What you need to do – In the forum thread about converting a zip code or lat/long to a county in R, find every package that is loaded with a library() call and list the package names in order of appearance.

Extract to read –
R convert zipcode or lat/long to county - r

I have a list of locations that contains a city, state, zip, latitude and longitude for each location.
I separately have a list of economic indicators at the county level. I've played with the zipcode package, the ggmap package, and several other free geocoding websites including the US Gazeteer files, but can't seem to find a way to match the two pieces.
Are there currently any packages or other sources that do this?

I ended up using the suggestion from JoshO'Brien mentioned above and found here.
I took his code and changed state to county as shown here:
library(sp)
library(maps)
library(maptools)
# The single argument to this function, pointsDF, is a data.frame in which:
# - column 1 contains the longitude in degrees (negative in the US)
# - column 2 contains the latitude in degrees
latlong2county <- function(pointsDF) {
# Prepare SpatialPolygons object with one SpatialPolygon
# per county
counties <- map('county', fill=TRUE, col="transparent", plot=FALSE)
IDs <- sapply(strsplit(counties$names, ":"), function(x) x[1])
counties_sp <- map2SpatialPolygons(counties, IDs=IDs,
proj4string=CRS("+proj=longlat +datum=WGS84"))
# Convert pointsDF to a SpatialPoints object
pointsSP <- SpatialPoints(pointsDF,
proj4string=CRS("+proj=longlat +datum=WGS84"))
# Use 'over' to get _indices_ of the Polygons object containing each point
indices <- over(pointsSP, counties_sp)
# Return the county names of the Polygons object containing each point
countyNames <- sapply(counties_sp#polygons, function(x) x#ID)
countyNames[indices]
}
# Test the function using points in Wisconsin and Oregon.
testPoints <- data.frame(x = c(-90, -120), y = c(44, 44))
latlong2county(testPoints)
[1] "wisconsin,juneau" "oregon,crook" # IT WORKS

Matching Zipcodes to Counties is difficult. (Certain zip codes span more than one county and sometimes more than one state. For example 30165)
I am not aware of any specific R package that can match these up for you.
However, you can get a nice table from the Missouri Census Data Center.
You can use this page for data extraction.
A sample output might look like:
state,zcta5,ZIPName,County,County2
01,30165,"Rome, GA",Cherokee AL,
01,31905,"Fort Benning, GA",Russell AL,
01,35004,"Moody, AL",St. Clair AL,
01,35005,"Adamsville, AL",Jefferson AL,
01,35006,"Adger, AL",Jefferson AL,Walker AL
...
Note the County2.
metadata explanation can be found here.
county
The county in which the ZCTA is all or mostly contained. Over 90% of ZCTAs fall entirely within a single county.
county2
The "secondary" county for the ZCTA, i.e. the county which has the 2nd largest intersection with it. Over 90% of the time this value will be blank.
See also ANSI County codes
http://www.census.gov/geo/www/ansi/ansi.html

I think the package "noncensus" is helpful.
corresponding is what I use to match zipcode with county
### code for get county based on zipcode
library(noncensus)

Record excerpts –
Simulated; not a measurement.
{"formula": "HfFeIrIn", "space_group": "F-43m", "property": "plasma frequency and Fermi velocity", "method": {"name": "r²SCAN", "program": "The DFT code and BoltzTraP2 26.3.1", "known_error": "In our tests on 28 metals, its plasma frequencies missed the measured ones by 13% in the median and were mostly too high, most of all in the magnets Fe and FeSn, at 1.7 and 2.6 times the measured."}, "notes": ["BoltzTraP2 interpolated the bands from 520 irreducible k-points. The sums over the Fermi surface are at 300 K, without spin–orbit coupling, averaged over magnetic domains. The plasma frequency is Drude's, unscreened. All electrons are taken to have one mean free path λ, which isn't calculated. Correlations that make electrons heavier are left out.", "These are the figures of the magnetic order that is given, and can change much with that order.", "The remaining notes are on the crystal's structure and ground state.", "r²SCAN puts the magnetic metals Cr, Fe and Co too low in energy beside many of their compounds, so one that has been made can seem unstable, most of all where that element is among its competing phases.", "r²SCAN can give a metal moments that are too large, or that the real one lacks, and can choose the wrong order."], "values": {"plasma_frequency_eV": 1.8, "rms_fermi_velocity_1e5_m_per_s": 2.28, "resistivity_times_mean_free_path_1e-16_ohm_m2": 37.7}, "structure": {"cell": {"a": 6.421}, "sites": [["Hf", "4a", 0, 0, 0], ["Fe", "4c", 0.25, 0.25, 0.25], ["Ir", "4d", 0.75, 0.75, 0.75], ["In", "4b", 0.5, 0.5, 0.5]], "relaxed_in": "r²SCAN", "starting_structure": "a calculated one from the Open Quantum Materials Database"}, "ground_state": {"method": "r²SCAN", "program": "dft", "energy_above_hull_meV_per_atom": 135, "magnetic_order": "antiferromagnetic"}, "notes_on_the_results": {"notes": ["On their own k-mesh, these sums have 0.40 states per eV and atom at the Fermi level."]}, "run_times": {"this_property": ["r²SCAN single point with band energies, 8 runs (16 atoms, 864 k-points, spin-polarised): from 78 s (bands at 38 k-points) to 3.4 min (bands at 320 k-points) on 16 vCPUs (AMD EPYC), summing to 18 min.", "BoltzTraP2, band interpolation and Boltzmann transport, 4 runs (16 atoms): from 4 s (20 bands, 38 irreducible k-points) to 8 s (20 bands, 520 irreducible k-points) on 4 vCPUs, summing to 23 s.", "Together these used 4.8 vCPU-hours."]}}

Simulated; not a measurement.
{"formula": "Ag9GaAl2", "space_group": "P4/mmm", "property": "plasma frequency and Fermi velocity", "method": {"name": "r²SCAN", "program": "The DFT code and BoltzTraP2 26.3.1", "known_error": "In our tests on 28 metals, its plasma frequencies missed the measured ones by 13% in the median and were mostly too high, most of all in the magnets Fe and FeSn, at 1.7 and 2.6 times the measured."}, "notes": ["BoltzTraP2 interpolated the bands from 4416 irreducible k-points. The sums over the Fermi surface are at 300 K, without spin–orbit coupling. The plasma frequency is Drude's, unscreened. All electrons are taken to have one mean free path λ, which isn't calculated. Correlations that make electrons heavier are left out."], "values": {"plasma_frequency_eV": 7.73, "rms_fermi_velocity_1e5_m_per_s": 11.5, "resistivity_times_mean_free_path_1e-16_ohm_m2": 9.82, "lowest_plasma_frequency_eV": 7.64, "highest_plasma_frequency_eV": 7.78, "resistivity_times_mean_free_path_along_best_axis_1e-16_ohm_m2": 9.77, "resistivity_times_mean_free_path_along_worst_axis_1e-16_ohm_m2": 9.9}, "structure": {"cell": {"a": 4.079, "c": 12.069}, "sites": [["Ag", "1a", 0, 0, 0], ["Ag", "2e", 0, 0.5, 0.5], ["Ag", "2g", 0, 0, 0.3338], ["Ag", "4i", 0, 0.5, 0.1685], ["Ga", "1c", 0.5, 0.5, 0], ["Al", "2h", 0.5, 0.5, 0.3343]], "relaxed_in": "r²SCAN", "starting_structure": "a calculated one from the Alexandria database"}, "ground_state": {"method": "r²SCAN", "program": "dft", "energy_above_hull_meV_per_atom": 49, "magnetic_order": "none"}, "notes_on_the_results": {"notes": ["The plasma frequency is 7.78 eV in the ab plane and 7.64 along c, with a root mean square of 7.73. On their own k-mesh, these sums have 0.29 states per eV and atom at the Fermi level.", "The resistivity times λ is 9.77 × 10⁻¹⁶ Ω m² in the ab plane and 9.90 along c, with a harmonic mean of 9.82."]}, "run_times": {"this_property": ["r²SCAN single point with band energies (12 atoms, 256 k-points, bands at 50 k-points): 24 s on 4 vCPUs (AMD EPYC).", "r²SCAN single point with band energies, 17 runs (12 atoms, 256 k-points): from 11 s (bands at 270 k-points) to 31 s (bands at 320 k-points) on 16 vCPUs (AMD EPYC), summing to 6.1 min.", "BoltzTraP2, band interpolation and Boltzmann transport, 5 runs (12 atoms, 8 bands): from 17 s (676 irreducible k-points) to 43 s (1,683 irreducible k-points) on 4 vCPUs (AMD EPYC), summing to 2.1 min.", "BoltzTraP2, band interpolation and Boltzmann transport (12 atoms, 8 bands, 4,416 irreducible k-points): 1.7 min on 32 vCPUs (Intel Xeon).", "Together these used 2.7 vCPU-hours."]}}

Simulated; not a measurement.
{"series": "The resistivity of foreign atoms on the Si site of YSi", "what_changes": "the foreign element", "about": "These values are gathered from the members' own records, and the series may have further members that aren't given here. A pair of members is compared in the methods that have both. The methods disagree on it if two put it in opposite orders, each by more than any stated margin, and it's otherwise too close to tell if one is within that margin. Signs are counted likewise. A percentage is null where the mean size is within the margin. Agreement between methods doesn't show that they're right.", "quantities": [{"quantity": "the added resistivity in the dilute limit, in µΩ·cm per at.%, as a mean over directions", "methods_and_checks": ["The cold residual resistivity of a lone relaxed defect, by plane-wave PAW DFT, with no spin–orbit coupling. This method passed its lab check on elemental metals. The main method differed from the measured residual resistivities of 67 solutes and vacancies, in 12 elemental metals, by 30% on average, where our limit for passing is 35%. The 6 vacancies were off by a factor of 1.6 on average (5 too high), and the 12 solutes in cobalt by a factor of 1.6 on average (11 too low). The worst was a magnetic solute, too low by a factor of 4.9 in r²SCAN, but within a quarter in three other functionals. The main method differed from 6 less certain values, among them Ru's only two, by a factor of 2.3 on average. We found no measurement for Rh, Ir or a compound."], "members": [{"member": "C", "note": "Another form lies within 0.04 eV, and may be the real one.", "r²SCAN": 26.6, "PBEsol": 23.4, "RPBE": 25.0, "LAK": 26.9}, {"member": "N bound to a vacancy on the Si site", "note": "Another form lies within 0.04 eV, and may be the real one.", "r²SCAN": 71.6, "PBEsol": 65.6, "RPBE": 69.0, "LAK": 72.6}, {"member": "O bound to a vacancy on the Si site", "r²SCAN": 83.3, "PBEsol": 77.7, "RPBE": 81.6, "LAK": 83.7}, {"member": "Cl bound to a vacancy on the Si site", "r²SCAN": 39.1, "PBEsol": 36.9, "RPBE": 36.8, "LAK": 39.5}], "agreement": {"margin": 0.1, "all methods": {"on_each_member's_sign": {"agree": 4, "disagree": 0}, "on_each_pair's_order": {"agree": 6, "disagree": 0}}, "PBEsol against r²SCAN": {"on_each_member's_sign": {"agree": 4, "disagree": 0}, "on_each_pair's_order": {"agree": 6, "disagree": 0}, "mean_difference": -4.25, "mean_absolute_difference_as_percent_of_the_mean_size": 7.7, "mean_absolute_difference_in_changes_between_members_as_percent_of_their_mean_size": 6.8}, "RPBE against r²SCAN": {"on_each_member's_sign": {"agree": 4, "disagree": 0}, "on_each_pair's_order": {"agree": 6, "disagree": 0}, "mean_difference": -2.05, "mean_absolute_difference_as_percent_of_the_mean_size": 3.7, "mean_absolute_difference_in_changes_between_members_as_percent_of_their_mean_size": 1.8}, "LAK against r²SCAN": {"on_each_member's_sign": {"agree": 4, "disagree": 0}, "on_each_pair's_order": {"agree": 6, "disagree": 0}, "mean_difference": 0.525, "mean_absolute_difference_as_percent_of_the_mean_size": 1.0, "mean_absolute_difference_in_changes_between_members_as_percent_of_their_mean_size": 1.0}}}]}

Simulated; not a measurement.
{"formula": "RbLiUBr5", "space_group": "C2/c", "property": "magnetic ground state among collinear orders", "method": {"name": "r²SCAN+U (U = 1 eV on uranium)", "program": "dft", "known_error": "On oxides and halides of Ce and uranium we have tested it on only two measured magnets, which are too few to give its error."}, "notes": ["The moments are spins alone, and a site's is that within a sphere whose radius is about 0.4 of its atom's shortest bond.", "The values with spin–orbit coupling rest on a further run, with no atom moved and the spins started along c. All the others leave it out. A small change in an actinide's spin doesn't show that the coupling matters little.", "The moments on uranium are the spins alone, without the orbital moment, which opposes the spin and is usually as large or larger. The real moments on uranium, and their order, may be quite different, or they may vanish.", "In our tests on UO₂, CeO₂ and CeF₃, the gap in r²SCAN+U was about 1 to 3 eV too narrow (against the measured gaps in Chen and Kaltsoyannis, J. Phys. Chem. C 126, 11426, 2022; Lukens et al., Chemical Science, 2023; and Itoh et al., Journal of Luminescence, 2009).", "With spin–orbit coupling a gap in r²SCAN+U is usually too narrow, so it needn't be nearer the real one than the gap without."], "caution": "Some of these results are doubtful; see the notes after them.", "values": {"magnetic_order": "ferromagnetic", "kind_of_order_is_decided_in_this_method": false, "net_moment_μB_per_formula_unit": 3.0, "magnetisation_T": 0.12, "site_moments_μB": {"U": 2.79}, "with_spin_orbit": {"sizes_of_spin_moments_μB": {"U": 2.68}, "net_spin_moment_μB_per_formula_unit": 2.9}, "without_it_on_the_same_k_points": {"sizes_of_spin_moments_μB": {"U": 2.79}, "net_spin_moment_μB_per_formula_unit": 3.0}, "list_of_orders": [{"order": "spins opposed in none of the U–U pairs at 5.36 Å and half at 8.00 Å", "energy_meV_per_magnetic_atom": -0.5}, {"order": "spins opposed in none of the U–U pairs at 5.36 Å and all at 8.00 Å", "energy_meV_per_magnetic_atom": -0.5}, {"order": "parallel spins", "energy_meV_per_magnetic_atom": 0}, {"order": "spins opposed in half of the U–U pairs at 5.36 Å and none at 8.00 Å", "energy_meV_per_magnetic_atom": 0.4}, {"order": "spins opposed in all of the U–U pairs at 5.36 Å and all at 8.00 Å", "energy_meV_per_magnetic_atom": 1.5}]}, "structure": {"cell": {"a": 9.456, "b": 12.898, "c": 10.715, "beta": 112.47}, "sites": [["Rb", "4e", 0, 0.3568, 0.25], ["Li", "4e", 0, 0.69, 0.25], ["U", "4a", 0, 0, 0], ["Br", "4e", 0, 0.0914, 0.25], ["Br", "8f", 0.1178, 0.2016, 0.6181], ["Br", "8f", 0.1863, 0.4289, 0.9339]], "relaxed_in": "r²SCAN+U (U = 1 eV on uranium)", "starting_structure": "a calculated one from the Alexandria database"}, "ground_state": {"method": "r²SCAN+U", "program": "dft", "energy_above_hull_meV_per_atom": 41}, "notes_on_the_results": {"notes": ["By their coarse meshes of k-points, the list's energies can be several meV off.", "The magnetic order is undecided, since the lowest states are too close to rank with confidence. One of them has opposed spins and no net moment, and the values are for another.", "This is the lowest state found from eight collinear starts. The list's distances and energies, per U, are from rougher runs with fewer k-points, on the structure relaxed from parallel spins. With the full k-points, and relaxed only where that promised a gain, the best other state (spins opposed in none of the pairs at 5.36 Å and all at 8.00 Å) lies within 0.1 meV per U of it. In the rougher runs, an opposed order at +1.5 meV per U has a gap in r²SCAN+U that is 0.26 eV wider than parallel spins'. The list leaves out further states, from +0.5 up.", "The electrons with a U may settle in several states, and this is the lowest that a search found in this cell."]}}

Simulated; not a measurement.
{"formula": "Ge", "space_group": "Fd-3m", "property": "the optical frequencies, with the atoms that move in each", "method": {"name": "lattice dynamics at Γ, starting from the crystal as relaxed in PBE0", "program": "our DFT code", "run_in": "PBE0", "as_run": ["Our DFT code calculated the vibrations at Γ by perturbation theory in PBE0, for the relaxed crystal."], "in_general": "The harmonic frequencies at the zone centre of the primitive cell are calculated in the ground state's own method and magnetic order, for a metal or an insulator. They leave out the longitudinal shift, anharmonicity and the rest of the zone, so they can't show that a crystal is stable. Against 15 or more crystals' measurements, r²SCAN's and HSE06's highest frequency was typically 2 or 3% off, more if soft. Our DFT code gives the force constants, or VASP the forces on displaced atoms, from which our own scripts take them. The scripts impose the crystal's symmetry and the acoustic sum rule, and find the modes."}, "notes": ["Our DFT code calculated the vibrations at Γ by perturbation theory in PBE0, for the relaxed crystal."], "structure": {"origin_choice": 2, "cell": {"a": 5.677}, "sites": [["Ge", "8a", 0.125, 0.125, 0.125]], "relaxed_in": "PBE0", "starting_structure": "a measured one from the Crystallography Open Database"}, "values": {"lowest_optical_vibration_at_Γ_in_cm⁻¹": 305, "highest_vibration_at_Γ_without_the_longitudinal_shift_in_cm⁻¹": 305}, "notes_on_the_results": {"notes": ["Optical vibrations at Γ in cm⁻¹: 305 (×3).", "The root mean square of all the frequencies at Γ, with the three acoustic ones as zero, is 216 cm⁻¹."]}, "run_times": {"this_calculation": ["Our DFT code, PBE0 DFPT Γ-point phonons with their ground state (2 atoms, 9×9×9 k-mesh): 38 s on 16 vCPUs (Intel Xeon)."]}}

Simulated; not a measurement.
{"formula": "KSnO(AsO4)", "space_group": "Pna2_1", "property": "effective masses", "method": {"name": "r²SCAN without spin–orbit coupling or phonons, as the bare bands' conductivity masses, averaged over each edge's carriers at 300 K", "program": "The DFT code and BoltzTraP2 26.3.1", "known_error": "We have no test on bands as narrow as its holes', whose masses depend strongly on the functional, and whose real carriers often hop as small polarons, while in our tests the electrons' masses of 12 semiconductors were 8% off HSE06's."}, "notes": ["A carrier's mass is the harmonic mean over directions.", "The distance to the next band is the least at one k-point, among the states within 0.1 eV of the edge.", "Values are capped at 50 mₑ. A heavier mass is only rough, and the interpolation's noise can make it far too light.", "The remaining notes are on the crystal's structure and ground state.", "The gap in r²SCAN is typically 20 to 30% too narrow, by our tests."], "values": {"electron_mass_mₑ": 0.41, "electron_masses_by_direction_mₑ": {"along c": 0.38, "along b": 0.42, "along a": 0.43}, "electron_density_of_states_mass_mₑ": 0.4, "effective_density_of_conduction_states_at_300_K_per_cm3": 6.4e+18, "conduction_bottom_at": "Γ", "distance_to_the_next_conduction_band_eV": 0.86, "hole_mass_mₑ": 3.7, "hole_masses_by_direction_mₑ": {"along c": 1.4, "along b": 8.6, "along a": "over 50"}, "hole_density_of_states_mass_mₑ": 5.8, "effective_density_of_valence_states_at_300_K_per_cm3": 3.5e+20, "valence_top_at": "Γ", "distance_to_the_next_valence_band_eV": 0.0}, "structure": {"cell": {"a": 13.475, "b": 6.71, "c": 11.004}, "sites": [["K", "4a", 0.1125, 0.1908, 0], ["K", "4a", 0.1306, 0.7749, 0.2615], ["Sn", "4a", 0.125, 0.5003, 0.5576], ["Sn", "4a", 0.2504, 0.2544, 0.3067], ["As", "4a", 0.0018, 0.6663, 0.8085], ["As", "4a", 0.1777, 0.0028, 0.5552], ["O", "4a", 0.0099, 0.4934, 0.4266], ["O", "4a", 0.0096, 0.5207, 0.683], ["O", "4a", 0.0974, 0.1837, 0.2874], ["O", "4a", 0.101, 0.8087, 0.5283], ["O", "4a", 0.099, 0.8203, 0.8295], ["O", "4a", 0.1023, 0.1969, 0.5824], ["O", "4a", 0.2227, 0.4748, 0.4223], ["O", "4a", 0.2309, 0.5446, 0.6803], ["O", "4a", 0.2413, 0.4691, 0.1702], ["O", "4a", 0.2466, 0.5253, 0.9333]], "relaxed_in": "r²SCAN", "starting_structure": "a calculated one from the Materials Project"}, "ground_state": {"method": "r²SCAN", "program": "dft", "energy_above_hull_meV_per_atom": 0, "magnetic_order": "none"}, "notes_on_the_results": {"notes": ["Holes, whose edge lies at Γ: 1.45 mₑ along c, 8.64 along b and 190 along a, with a harmonic mean of 3.70. Their density-of-states mass, with all bands and valleys, is 5.84 mₑ. At the edge's own wavevector, the next band lies 0.02 eV lower. Among the states within 0.1 eV of the edge, that vertical distance falls to zero."]}, "run_times": {"this_property": ["r²SCAN single point with band energies, 6 runs (64 atoms, 12 k-points): from 35 s (bands at 18 k-points) to 8.6 min (bands at 320 k-points) on 16 vCPUs (AMD EPYC), summing to 25 min.", "BoltzTraP2, band interpolation and Boltzmann transport (64 atoms, 10 bands, 356 irreducible k-points): 6 s on 4 vCPUs (AMD EPYC).", "Together these used 6.8 vCPU-hours."]}}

Finished task –
- sp
- maps
- maptools
- noncensus